It seems that it is OK that principal $O(n)$-bundle be constructed from non-orthogonal frames. For example, $(E,p,M)$ is a vector bundle and $P$ is the frame bundle. Then smoothly at each point $x$ of $M$ choose a frame in the fiber $P_x$. Then at each point $x$ let each element of $O(n)$ act on the chosen frame $f$ at $x$ to get a set $Q_x$, glue $Q_x$ together seems to get exactly the same as the principal $O(n)$-bundle constructed from orthogonal frames, or say, they are trivially identical.
Is that right? Does the gluing process need some property special to orthogonal frame?
Here is a short answer to what I think is your main question. The reason you usually think of principal $O(n)$-bundles as having fibers consisting of the space orthonormal frames is that $O(n)$-acts simply transitively on these. Any other space on which $O(n)$-acts simply transitively has a similar interpretation as the fibers of the bundle.

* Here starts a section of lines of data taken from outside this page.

Computed properties of Ag2Cu3NiSn2 (R3m)

The starting structure is that of Cu3Sn (Fm-3m), with 1/3 of the Cu replaced by Ag and 1/6 of the Cu replaced by Ni in one ordered arrangement.

The geometry is from PBE (VASP, 500 eV cutoff) under symmetry constraints. Values from the machine-learned potential MACE-MPA-0 and r2SCAN (our DFT code) follow a separate relaxation.

Computing times, on virtual CPUs of a shared Intel Xeon (Granite Rapids) server
Method | k-points | One run
PBE (VASP) | 11×11×11 | not given
r2SCAN (our DFT code) | 11×11×11 | 2 min on 4 CPUs
MACE-MPA-0 | n/a | under 1 s on 1 CPU
One run is the wall time to compute the 8-atom cell from scratch, at fixed geometry with those k-points, plus any analysis of its bands, orbitals and charges, which differs between methods.

A machine-learned potential finds that this structure, once disturbed, distorts and gains at least 74 meV per atom. The density of states is a broadened average over interpolated bands, and can be 20% or more from the value at the Fermi level itself. The properties listed below are for a state with no moment on Ni. The k-mesh alone can make changes of about 3% in the density of states, so its trend here is hardly resolved.

The crystal is trigonal (R3m). Its primitive cell in extended XYZ format, in Å:
8
Lattice="-4.4696 0 0 2.2348 -3.8708 0 2.2348 1.2903 7.4489" pbc="T T T"
Ni -2.235 -1.29 0.951
Cu 0 -2.581 1.585
Cu 0 0 5.846
Cu 2.235 -1.29 6.437
Ag 0 0 2.796
Ag 0 -2.581 4.737
Sn 0 0 0.066
Sn -2.235 -1.29 3.654

Method | Formation energy (eV/atom) | Volume per atom (Å³) | Density of states at E_F (states/eV per atom)
PBE | 0.083 | 16.11 | 0.35
MACE-MPA-0 | 0.080 | 16.00 | n/a
r2SCAN | 0.135 | 15.52 | 0.31

It has no band gap in PBE.

At 0 K, MACE-MPA-0 finds almost no stiffness against one strain. In PBE it is unstable against its elements.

As for your argument, you will not be able to "smoothly" choose a frame in the fiber $P_x$ unless your bundle was trivial to begin with. This is easy to see since such a choice would constitute a section of the (principal) frame bundle.

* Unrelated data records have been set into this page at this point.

Monoclinic HfSnTi2O8 from first principles

HfSnTi2O8 was built from HfZrTi2O8 (P2; itself made from TiO2 by substitution) by replacing Zr by Sn.

The DFT code relaxed the cell in PBE, with the DFT code's soft PAW datasets, plane waves to 420 eV, Gaussian smearing of 0.1 eV. That geometry also served for the hybrid HSE06. A copy was also relaxed with the machine-learned potential PET-OMat-S and r2SCAN.

Computing times, on virtual CPUs of a shared Intel Xeon (Granite Rapids) server
Method | k-points | One run
PBE | 7×6×7 | 95 s on 4 CPUs
r2SCAN | 7×6×7 | 1.9 min on 4 CPUs
HSE06 | 4×4×4 | 2.3 min on 8 CPUs
PET-OMat-S | n/a | under 1 s on 1 CPU
One run is the wall time to compute the 12-atom cell from scratch, at fixed geometry with those k-points, plus any analysis of its bands, orbitals and charges, which differs between methods.

Property | Method and value
Band gap (eV) | PBE gives 3.07, HSE06 gives 4.71, r2SCAN gives 3.54
Formation energy (eV/atom) | PBE gives −2.757, r2SCAN gives −3.030
Volume per atom (Å³) | PBE gives 13.01, PET-OMat-S gives 13.02, r2SCAN gives 12.65
Bulk modulus (GPa) | PET-OMat-S gives 171
Harmonic-mean electron mass (m_e) | r2SCAN gives 1.356

In PBE the gap is nearly direct; the valence edge is mainly O p; the conduction edge is mainly Ti d.

At 0 K, PET-OMat-S finds no imaginary vibration in a supercell of 24 atoms.

The crystal is monoclinic, P2 (No. 3), with a = 5.497 Å, b = 5.507 Å, c = 5.827 Å, β = 117.7°. Its sites are O 2e (0.308, 0.741, 0.100), 2e (0.210, 0.991, 0.406), 2e (0.788, 0.258, 0.090), 2e (0.308, 0.510, 0.601); Ti 1d (1/2, 0.745, 1/2), 1c (1/2, 0.504, 0); Sn 1a (0, 0.994, 0); Hf 1b (0, 0.257, 1/2). Hf has 6 O at 2.05 to 2.12 Å; Ti has 6 O at 1.93 to 2.06 Å; Sn has 6 O at 2.06 to 2.09 Å.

You can however do your construction locally in any bundle. If you take some frame $f$ and act on it with all of $O(n)$ the set you will get is just orthonormal bases with respect to some other inner product. More, precisely, one in which $f$ is orthonormal. So in some sense your idea is accomplishing is not replacing orthonormal frames with something else, it is just changing the inner product you are using to define what it means to be orthonormal.